Digital devices provide a new opportunity to examiners because for every user event — like opening software, browsing online, or sending an email — an event time series is created, logging that data. Yet, using this type of user-generated event data can be difficult to correlate between
two devices for examiners. The research team set out to quantify the degree of association between two event time series both with and without population data.

Lead Researchers

Christopher Galbraith
Padhraic Smyth
Hal S. Stern

Journal

Journal of the Royal Statistical Society

Publication Date

January 2020

Publication Number

IN 102 DIG

The Goals

1

Investigate suitable measures to quantify the association between two event series on digital devices.

2

Determine the likelihood that the series were generated by the same source or by different sources –– ultimately to assess the degree of association between the two event series.

APPROACH AND METHODOLOGY

Researchers explored a variety of measures for quantifying the association between two discrete event time series. They used multiple score functions to determine the similarity between the series. These score functions were discriminative for same- and different-source pairs of event series.
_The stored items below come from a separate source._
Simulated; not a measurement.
{"formula": "CsAgHfTe2Se", "space_group": "P2_1/m", "property": "relaxed structure and formation energy", "method": {"name": "r²SCAN+rVV10", "program": "dft"}, "notes": ["A learned potential took the relaxation's first steps, and DFT finished it. No distortion of lower symmetry was looked for, except any that an order of spins or orbitals brings, so the crystal may be unstable against one.", "The values with spin–orbit coupling rest on a further run, with no atom moved. All the others leave it out.", "The hull is built from a list of measured and predicted phases of these elements, in the same method. Most of those were relaxed by a learned potential and then loosely by DFT, which in a few left the potential's cell as it was.", "In our tests the cohesive energies of 22 transition metals missed by 0.4 eV per atom on average, and a compound carries its elements' errors in proportion.", "A label such as Te1 counts that element's sites, in the structure's order.", "Our list of phases has no other structure of this formula, so none was compared.", "r²SCAN+rVV10 puts Cu's and Ag's filled d levels too high, so such a compound's gap is typically 0.6 to 1.1 eV too narrow, and can close."], "caution": "Some of these results are doubtful; see the notes after them.", "values": {"formation_energy_eV_per_atom": -1.078, "energy_above_hull_meV_per_atom": 0, "cohesive_energy_eV_per_atom": 4.14, "band_gap_eV": 0.35, "gap_is_direct": false, "least_direct_gap_eV": 0.4, "density_g_per_cm3": 6.68, "volume_Å3_per_atom": 31.21, "magnetic_order": "none", "formation_energy_with_spin_orbit_eV_per_atom": -1.073, "band_gap_with_spin_orbit_eV": 0.3, "least_direct_gap_with_spin_orbit_eV": 0.37, "dimensions_of_bonding": 3, "is_polar": false, "nearest_neighbours_Å": {"Hf–Se": 2.71, "Ag–Te": 2.77, "Cs–Se": 3.61}, "neighbours": {"Cs": "2 Se at 3.61 Å and 6 Te at 3.79 to 4.00 Å", "Ag": "4 Te (1 at 2.77, 2 at 2.84 and 1 at 2.89 Å), 2 Ag at 2.92 Å and 2 Hf at 3.43 Å [AgTe₄ tetrahedron, angles 93 to 119°]", "Hf": "3 Se (1 at 2.71 and 2 at 2.72 Å), 3 Te (1 at 2.84 and 2 at 2.92 Å) and 2 Ag at 3.43 Å [HfSe₃Te₃ octahedron, angles 82 to 104°]", "Te1": "1 Ag at 2.77 Å, 2 Hf at 2.92 Å and 3 Cs (2 at 3.79 and 1 at 3.94 Å)", "Te2": "3 Ag (2 at 2.84 and 1 at 2.89 Å), 1 Hf at 2.84 Å and 3 Cs (2 at 3.80 and 1 at 4.00 Å)", "Se": "3 Hf (1 at 2.71 and 2 at 2.72 Å) and 2 Cs at 3.61 Å"}, "lowest_mixture_of_other_formulas": [{"formula": "Cs2Ag2HfTe4", "space_group": "C222", "share_of_atoms": 0.75, "formation_energy_eV_per_atom": -0.908, "structure_is_by_analogy": true}, {"formula": "HfSe2", "space_group": "P-3m1", "share_of_atoms": 0.25, "formation_energy_eV_per_atom": -1.545, "structure_is_from": "the Materials Project"}], "energy_above_that_mixture_meV_per_atom": -10}, "structure": {"cell": {"a": 9.232, "b": 4.125, "c": 10.729, "beta": 113.56}, "sites": [["Cs", "2e", 0.2355, 0.25, 0.227], ["Ag", "2e", 0.4297, 0.25, 0.8971], ["Hf", "2e", 0.8222, 0.25, 0.3507], ["Te", "2e", 0.3896, 0.25, 0.6268], ["Te", "2e", 0.7632, 0.25, 0.0698], ["Se", "2e", 0.9756, 0.25, 0.6253]], "relaxed_in": "r²SCAN+rVV10", "before_relaxation": {"source": "a calculated one from the Open Quantum Materials Database", "space_group": "P2_1/m", "cell": {"a": 9.345, "b": 4.159, "c": 10.861, "beta": 113.95}, "sites": [["Cs", "2e", 0.2382, 0.25, 0.2289], ["Ag", "2e", 0.4265, 0.25, 0.8939], ["Hf", "2e", 0.8229, 0.25, 0.3495], ["Te", "2e", 0.386, 0.25, 0.6254], ["Te", "2e", 0.7623, 0.25, 0.0698], ["Se", "2e", 0.9769, 0.25, 0.6243]]}}, "notes_on_the_results": {"notes": ["With a gap as narrow as this crystal's, r²SCAN+rVV10 can put the wrong valley lowest, as it does in Ge.", "Through its 4 Te, Ag shares edges with 2 Ag and 2 Hf, and corners with 2 Ag (Ag–Te–Ag 93°) and 1 Hf. Through its 3 Te and 3 Se, Hf shares edges with 2 Ag and 4 Hf, and a corner with 1 Ag. That count leaves out Cs.", "The formation energy is relative to bcc Cs, fcc Ag, hcp Hf, trigonal Te and trigonal Se.", "No moments survive from a start with parallel spins.", "The band gap is indirect, from Γ to the zone-boundary point k = (0, 0, 0.5). The least direct gap lies at Γ. Here k is in the reciprocal axes of the conventional cell.", "Spin–orbit coupling changes the gap by at most a third, and on average narrows the direct gaps by under a third of the least one, so the bands are taken not to be inverted by it."], "on_the_method": {"known_error": "On compounds with a large volume per atom in our tests, it missed measured formation enthalpies by 0.06 eV per atom and volumes by 1.7% on average. Its competing phases and elements may have used any of our builds. Put on one zero, their energies agreed within 0.13 meV per atom in nine of ten, but about one magnetic run in fifty ended in another state."}}, "run_times": {"relaxation_and_ground_state": ["The learned potential PET-MAD, first guess at the structure, which DFT may not use (12 atoms): 14 s on 4 vCPUs (Intel Xeon).", "r²SCAN+rVV10 single point, 4 runs (12 atoms): from 20 s (36 k-points, light settings) to 39 s (24 k-points, spin-polarised) on 4 vCPUs (Intel Xeon), summing to 1.9 min.", "r²SCAN+rVV10 single point, 2 runs (12 atoms): 12 s (120 k-points) and 37 s (128 k-points) on 16 vCPUs (Intel Xeon).", "r²SCAN+rVV10 relaxation (12 atoms, 60 k-points, 6 steps): 21 s on 16 vCPUs (Intel Xeon).", "r²SCAN+rVV10 single point with band energies, 3 runs (12 atoms, 60 k-points): from 9 s (bands at 10 k-points) to 19 s (bands at 125 k-points) on 16 vCPUs (Intel Xeon), summing to 38 s.", "r²SCAN+rVV10+SOC single point with band energies, 2 runs (12 atoms, 36 k-points): 25 s (with a search for the band edges over many further k-points) and 33 s (bands at 13 k-points) on 16 vCPUs (Intel Xeon).", "Together these used 53 vCPU-minutes."]}}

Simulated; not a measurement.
{"formula": "Sr4CoRe2O12", "space_group": "R-3m", "property": "magnetic ordering temperature, exchange couplings and magnons", "method": {"name": "r²SCAN+U (U = 2.3 eV on Co) fit to collinear orders' energies, with a classical Monte Carlo", "program": "The DFT code and UppASD 6.0.2", "known_error": "On oxides and fluorides with a U it was mostly too low, and came within a quarter of the measured ordering temperature for 7 of 9 in our first test but only 1 of 11 in a second, where it gave 0.1 to 2 times the measured one, and it was far too high for a ferromagnetic iodide."}, "notes": ["These values belong to the calculated collinear order, which may well not be the real one, and another order would have others.", "The couplings are from the energies of collinear orders, with the relaxed crystal held. 6 runs were made, in cells of up to 38 atoms. The k-meshes have 16 points.", "The Curie–Weiss temperature is much rougher than an ordering temperature, and can have the wrong sign where couplings compete.", "A coupling's neighbours are the number of such pairs that an atom of its first site has, on average.", "With the same couplings, quantum spins S would have mean-field and Curie–Weiss temperatures (S + 1)/S times as large as these classical ones.", "With a U the couplings and magnons may still be too strong. Classical spins order too low, which can hide that in the temperature.", "The values leave out spin–orbit coupling.", "The remaining notes are on the crystal's structure and ground state.", "In our tests on oxides, the gap in r²SCAN with a U missed measured ones by 0.5 eV on average, and was about as often too wide as too narrow.", "r²SCAN+U can choose the wrong magnetic order, or give one to a crystal that really has none."], "caution": "Some of these results are doubtful; see the notes after them.", "values": {"neel_temperature_K": null, "mean_field_temperature_K": null, "curie_weiss_temperature_K": -3.1, "model_keeps_the_order": null, "magnon_bandwidth_meV": null, "mean_spins_with_what_they_induce_μB": {"Co": 3.0}, "chief_couplings": [{"pair": "Co–Co", "distance_Å": 5.54, "neighbours": 6, "spins": "67% opposed", "J_meV": -0.13}]}, "structure": {"cell": {"a": 5.54, "c": 26.85}, "sites": [["Sr", "6c", 0, 0, 0.1326], ["Sr", "6c", 0, 0, 0.2918], ["Co", "3a", 0, 0, 0], ["Re", "6c", 0, 0, 0.4209], ["O", "18h", 0.1584, 0.8416, 0.623], ["O", "18h", 0.1623, 0.8377, 0.4564]], "relaxed_in": "r²SCAN+U (U = 2.3 eV on Co)", "starting_structure": "a calculated one from the Open Quantum Materials Database"}, "ground_state": {"method": "r²SCAN+U", "program": "dft", "energy_above_hull_meV_per_atom": 0, "magnetic_order": "antiferromagnetic"}, "notes_on_the_results": {"notes": ["They are fitted to E = −Σ J e·e over pairs of unit vectors, so a positive J favours parallel spins. There are 2 couplings, out to 9.5 Å, which take in those of longer bonds. Of the couplings, 1 is too small to tell from none, and taken as none. The fit misses the energies by 0.03 meV per spin, where those energies span 0.57 meV per spin. So large a misfit could hide weak couplings that matter, so the results are rough.", "All of one atom's couplings add up to: Co +0.26 meV. In such a sum each counts as positive where it favours this order. In the model, parallel spins lie 0.53 meV per spin above this order, with the structure held.", "Cooled in UppASD, the model ends in a spiral or canted state, 0.07 meV per spin below this order. That gain is 33.3% of the cooled state's energy. In that state the Co–Co pairs at 5.54 Å that are parallel in this order have a mean cosine of −0.50, and the Co–Co pairs at 5.54 Å that are opposed in this order have a mean cosine of −0.50. The gain is under twice what the fit misses its own energies by, so it doesn't show which state is really lower.", "In a classical Monte Carlo (UppASD) the cooled state orders at 0.47 K, against 1.5 K in mean field. Since that state isn't the collinear order that was calculated, neither of its temperatures is given as a value. In one direction its order has next to no stiffness, since its layers or chains are hardly coupled or since couplings cancel, and a lone layer or chain of such spins never quite orders. So the Monte Carlo's figure is only an estimate: the temperature at which the order spreads across the finite sample that was simulated, or across one of its layers. Whether and where the real crystal orders would depend on its anisotropy and on quantum fluctuations, which are left out."]}, "run_times": {"this_property": ["r²SCAN+U single point, 4 runs (38 atoms, 16 k-points, spin-polarised): 13 to 19 s each on 16 vCPUs (AMD EPYC), summing to 66 s.", "r²SCAN+U single point, 2 runs (38 atoms, 16 k-points, spin-polarised): 17 to 21 s each on 4 vCPUs (AMD EPYC).", "UppASD, classical Heisenberg Monte Carlo temperature scan with the model's ground state (2 spins and 6 couplings per cell, supercells of some thousands of spins): 44 s on 16 vCPUs (Intel Xeon).", "Together these used 32 vCPU-minutes."]}}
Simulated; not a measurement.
{"formula": "Fe2BP3O12", "space_group": "P6_3/m", "property": "relaxed structure and ground state", "method": {"name": "PBE", "program": "dft", "in_general": "The crystal is relaxed with density functional theory in a plane-wave PAW code, using PBE, a GGA functional, with spin. DFT starts from a learned potential's guess (PET-MAD or PET-OMat) where that lies near the starting structure, and from the starting structure too where the guess goes far. A few collinear magnetic orders are tried wherever a moment survives, and the relaxation keeps the starting symmetry unless such an order lowers it. All this is at 0 K, for perfectly ordered crystals, without zero-point energy, spin–orbit coupling, a Hubbard U or long-range dispersion forces."}, "values": {"volume_Å3_per_atom": 12.06, "density_g_per_cm3": 3.12, "formation_energy_eV_per_atom": -1.953, "band_gap_eV": 1.34, "least_direct_gap_eV": 1.37, "magnetic_order": "antiferromagnetic", "net_spin_moment_μB_per_formula_unit": 0.0, "largest_atomic_spin_moment_μB": 3.77}, "structure": {"cell": {"a": 8.157, "c": 7.536}, "sites": [["Fe", "4f", "1/3", "2/3", 0.0451], ["B", "2a", 0, 0, 0.25], ["P", "6h", 0.3607, 0.0442, 0.25], ["O", "6h", 0.0534, 0.1879, 0.25], ["O", "6h", 0.1271, 0.5203, 0.25], ["O", "12i", 0.1624, 0.7263, 0.5807]], "relaxed_in": "PBE", "starting_structure": "a measured one from the Crystallography Open Database", "before_relaxation": {"space_group": "P6_3/m", "cell": {"a": 8.031, "c": 7.409}, "sites": [["Fe", "4f", "1/3", "2/3", 0.0481], ["B", "2a", 0, 0, 0.25], ["P", "6h", 0.3604, 0.045, 0.25], ["O", "6h", 0.0571, 0.1904, 0.25], ["O", "6h", 0.1263, 0.5214, 0.25], ["O", "12i", 0.1624, 0.7282, 0.5797]]}}, "measured": ["Measured at an unlisted temperature: a = 8.031 Å and c = 7.409 Å (Zhang et al., Journal of Solid State Chemistry, 2010; COD 1563586). The relaxed volume is 4.9% larger. In the measured cell, the relaxed fractional coordinates put every atom within 0.03 Å of its measured place."], "notes_on_the_results": {"notes": ["Relaxed Fe₂BP₃O₁₂: space group P6_3/m, 36 atoms in the primitive cell, 12.06 Å³ per atom, 3.12 g/cm³", "Neighbours: Fe has 6 O (3 at 1.94 and 3 at 2.15 Å) [FeO₆ octahedron, uneven bonds, angles 74 to 98°]. B has 3 O at 1.37 Å. P has 4 O (2 at 1.53, 1 at 1.55 and 1 at 1.60 Å). O1 has 1 B at 1.37 Å and 1 P at 1.60 Å (B–O–P 139°). O2 has 1 P at 1.55 Å and 2 Fe at 2.15 Å. O3 has 1 P at 1.53 Å and 1 Fe at 1.94 Å (P–O–Fe 143°). The shortest Fe–Fe distance is 3.09 Å.", "Formation energy: −1.953 eV per atom, from ferromagnetic bcc Fe (space group Im-3m), α-rhombohedral B (space group R-3m), black P (space group Cmce; measured enthalpies usually start from red P or else from white P, which lies higher) and O₂ molecules.", "Magnetism: antiferromagnetic, with no net moment. Spins are opposed in all of the Fe–Fe pairs at 3.09 Å and in all at 4.45 Å. The spins form alternating (111) layers, 1.8 Å apart. The moments within atomic spheres, whose radii are about 0.4 of each atom's shortest bond and so grow with it, are Fe ±3.77, O3 ±0.10 μB.", "This is the lowest state found from 12 collinear starts. On the structure relaxed from parallel spins, rougher runs with fewer k-points give the states these energies in meV per Fe, by the share of Fe–Fe pairs that are opposed: this order (all at 3.08 Å, all at 4.45 Å and none at 4.76 Å), −46; all at 3.08 Å, all at 4.45 Å and 1/3 at 4.76 Å, −39; all at 3.08 Å, all at 4.45 Å and 2/3 at 4.76 Å, −32; none at 3.08 Å, all at 4.45 Å and half at 4.76 Å, −29; parallel, 0. With each relaxed and with the full k-points, this state lies 46 meV per Fe below parallel spins. The list leaves out further states, from −27 up.", "Band gap (PBE): 1.34 eV, indirect, from a point near k = (0.4, 0.2, 0.4) to Γ. The least direct gap is 1.37 eV, at A. Here k is in the reciprocal axes of the conventional cell."]}, "run_times": {"this_calculation": ["The learned potential PET-OMat, first guess at the structure, which DFT may not use (36 atoms): 12 s on 4 vCPUs (AMD EPYC).", "PBE single point, 7 runs (36 atoms): from 15 s (36 k-points, light settings) to 42 s (36 k-points, spin-polarised, light settings) on 4 vCPUs (AMD EPYC), summing to 3.6 min.", "PBE single point, 10 runs (spin-polarised): from 8 s (36 atoms, 5×5×5 k-mesh) to 84 s (36 atoms, 6×6×6 k-mesh) on 16 vCPUs, summing to 4.5 min.", "PBE relaxation, 2 runs (36 atoms, spin-polarised): 15 s (4×4×4 k-mesh, 8 steps) and 15 s (3×3×3 k-mesh, 5 steps) on 16 vCPUs (AMD EPYC).", "PBE single point with band energies, 2 runs (36 atoms, 5×5×5 k-mesh, spin-polarised): 16 s (bands at 40 k-points) and 44 s (bands at 52 k-points) on 16 vCPUs.", "Together these used 1.9 vCPU-hours."]}}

The following methods for assessing the strength of association for a given pair of event series proved most accurate:

1

Constructing score-based likelihood ratios (SLRs) that assess the relative likelihood of observing a given degree of association when the series came from the same or different sources. This uses a population-based approach.

2

Calculating coincidental match probabilities (CMPs) to simulate a different-source score distribution via what the research team refers to as sessionized resampling when working with a single pair of event series. When a sample from a relevant population is not available, this method still produces accurate results.

KEY TAKEAWAYS for Practitioners

1

The population-based approach of SLRs remains the preferred technique in terms of accuracy and interpretability.

2

The resampling technique using CMPs shows significant potential for quantifying the association between a pair of time event series, helping examiners determine the likelihood that two different time series were created by the same person, especially when no population sampling data is available.

3

With multiple-event series, combining these techniques could be valuable for pattern mining to determine which event series are associated with one another.

4

Developments in this area have the capacity to positively impact work in forensic and cybersecurity settings.

Next Steps

 

Both SLR and CMP techniques require more extensive study and testing before being used in practice by forensic examiners.

All techniques that are described are implemented in the open-source R package assocr.